Friday, July 22, 2016

Let's Get Technical: Post 8

As we are entering the final weeks of the summer as advisors at MTC, I've been able to do a lot of reflecting on the kind of supervisor I see myself being in future positions.

Because I have worked in a college setting since 2009, I have had the opportunity to supervise others many times at this point in my career. As such, supervision is always on my mind--what I can learn, what I would do, and what I wouldn't, based on my bosses.

From the leadership course that I took in my graduate program, I know that one of my main leadership styles is Authentic Leadership, meaning who I am at work closely mirrors who I am in the rest of my life. I chose to embody this leadership style because I consistently hold myself to higher and higher standards both in my personal and professional life--and I like to think that I encourage others to do the same.

Likewise, I strive to be someone with whom others feel safe both in my personal and professional life.

I also believe that you should be comfortable being the person you are no matter where you are--and if you aren't comfortable, you should seek out why.

Of course, MTC has given me insights to how others lead, encouraging me to once again examine how I see myself as a supervisor in future workplaces.

Everyone on the professional staff at MTC is incredibly warm and personable. I feel like I'm surrounded by family. This is the kind of office environment that I want my future students and staff to walk into. Like in a real family, there may be ups and downs, but above all, I want to support and challenge each individual with whom I work.

On the flip side, MTC has enforced that I truly want to ensure that with that challenge and support aspect, I also want to be as transparent as I am able to be. If I see work done incorrectly, I want to pull the individual on the project aside and have a conversation. If I see conflict between employees, I want to confront it early. If there are any policies or procedures that need to be addressed, I want to do that as soon as it becomes apparent.

While overwhelmingly my experience at MTC has been positive and affirming in every way, I have learned from the staff's decision to make broad observations in group meetings about problems seen (for example, filling out an advisement sheet with incorrect numbers for a class or for the number of credits given) that I want to address things not only in a group setting when appropriate, but I also want to pull individuals aside and give guidance on how they can approve their work.

I received a half a point off for professionalism on my final evaluation, based on the fact that I have back tattoos that may show when I wear sleeveless, business casual attire. I wish that this was a matter that had been brought up with me early on by a supervisor during a one-on-one meeting, instead of showing up on my final evaluation.
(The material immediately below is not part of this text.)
K3Ir2Zn7 (I4/mmm) was studied in r²SCAN+rVV10, where its elongation of the crystal's equilibrium form equals 1, its flatness of the equilibrium crystal shape equals 2.833, its fractional area of the dominant set of symmetry-equivalent faces on the Wulff polyhedron equals 60 %, its weighted surface energy γ̄ (Wulff shape) equals 0.43 J m⁻² and its formation energy of a 5 nm nanoparticle equals 0.110 eV/atom. Within r2SCAN, Ni2PdTe4 (Fd-3m) is found to have a mass density of 7.58 g/cm3, a signed distance to the hull of all other phases (positive above) of -2 meV/atom, a cohesive energy E<sub>c</sub> of 3.48 eV/atom and an electronic density of states at the Fermi level N(E<sub>F</sub>) of 0.51 per eV per atom. Within r2SCAN, Gadox (GOS) is found to have an E<sub>f</sub> of -3.4 eV/atom. Experimentally, it has a formation enthalpy of -1744 kJ/mol (powder, average of compiled experimental values). monoclinic Y<sub>2</sub>Bi<sub>2</sub>O(20-1) (#12) was studied in r²SCAN+rVV10, where its surface energy γ equals 0.6 J m⁻².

Personally, I take great pride in my ink and everything that my tattoos stand for--and I find that it makes a great conversation starter with students or staff who also have tattoos--but I also respect that some workplaces still see ink as a negative, instead of a positive. (Here's to hoping that we continue to break that negative stigma!)
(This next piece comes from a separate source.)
Computed values

Mg at the Σ5 symmetric tilt grain boundary on the (310) plane with [001] tilt axis in fcc Cu, one solute atom per 0.81 nm² | DFT (r2SCAN) (remark: this method missed its lab check) | segregation energy from a substitutional site in bulk Cu (negative if bound) (most stable site): -0.93 eV
interfacial In in the Cu(111)/Ta-TaN(0001) coincidence interface (Ta-terminated TaN, WC structure type), one solute atom per 0.66 nm², matched at 4:3 surface cells, rotated by 30°, TaN strained by -0.6% and -0.6% | DFT-PBEsol (remark: not checked against measurements; an idealized interface, with no sites tried inside the TaN) | segregation energy from a substitutional site in bulk Cu (negative if bound) (most stable site): -0.08 eV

Happily, I would have covered up the tattoos (I have them in places that are easily concealed for this very reason) had the issue been raised to me in person or talked about during our training when we went over MTC policy and procedure. Unfortunately, the issue went unaddressed until appearing on my evaluation where it now affects my grade for my internship class.
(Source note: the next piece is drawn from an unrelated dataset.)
Calculated properties

We ran GGA-PBEsol on MgCd2STe2 (space group Cm) and found that its bulk modulus is 45 GPa. When Ir$_{2}$NiGa (space group P4/mmm) is calculated with HSE, the calculated band gap is 0.00 eV. When KRbNa$_{2}$ZrTe$_{4}$ (space group P2) is calculated with HSE (remark: without LO-TO splitting), the highest zone-center phonon frequency is 242 cm-1. When CoNiAgCu (space group Pmm2) is calculated with GGA-PBEsol, the lowest optical phonon at the zone centre (negative if imaginary) is 98.91 cm⁻¹. We ran HSE on ordered GeS$_{0.2}$Se$_{0.6}$Te$_{0.2}$ (space group I4mm) and found that its mean electron effective mass is 0.21 m_e. We ran r²SCAN on ordered Ba$_{0.5}$Sr$_{0.5}$Au$_{2}$AgZn$_{2}$ (space group C2/m) and found that its lowest optical phonon at the zone centre (negative if imaginary) is 43.00 cm⁻¹. We ran GGA-PBEsol on ordered Hf$_{0.5}$Zr$_{0.5}$Mo (space group Fm$\bar{3}$m) and found that its calculated band gap is 0.00 eV. We ran DFT-LDA on ordered Sn$_{2}$Se$_{1.5}$S$_{1.5}$ (space group P2/m) and found that its volume is 23.2 Å³/atom. We ran PBEsol+D3(BJ) on BeO (space group Pm$\bar{3}$n) (at a pressure of 5 GPa) and found that its volume is 8.2 Å³/atom. As measured, BeO (P63mc) at ambient pressure has a volume of 6.90 Å³/atom (diffraction). We ran GGA-PBEsol on RbIBr$_{2}$ (space group R$\bar{3}$m) and found that its lowest optical phonon at the zone centre (negative if imaginary) is 26.76 cm⁻¹, its mean electronic relative permittivity is 3.946, its long-wavelength refractive index (mean over directions) is 1.986 and its birefringence (extraordinary less ordinary index) is 0.639. When MgPdO$_{3}$ (space group P6$_{3}$22) is calculated with GGA-PBEsol, the hole mass (harmonic mean over directions) is 3.698 m_e, the shear modulus (Hill average) is 50.16 GPa, the Young's modulus (Hill average) is 132.1 GPa, the elastic constant C11 is 174.1 GPa and the elastic constant C12 is 79.58 GPa. When TiCoSi (space group P$\bar{6}$2m) (uniaxially strained by +1.2% along [11$\bar{2}$0]) is calculated with GGA-PBEsol, the lowest optical phonon at the zone centre (negative if imaginary) is 97.22 cm⁻¹.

As a future (and past) supervisor, I have learned a lot from this experience about how I want to address issues. Being up front and honest with my employees ties into my Authentic Leadership style. I want to be able to balance appropriate discipline and difficult conversations with a caring and warm environment where individuals are unafraid to be themselves.

I have learned a great deal from this experience and plan on taking it into future workplaces!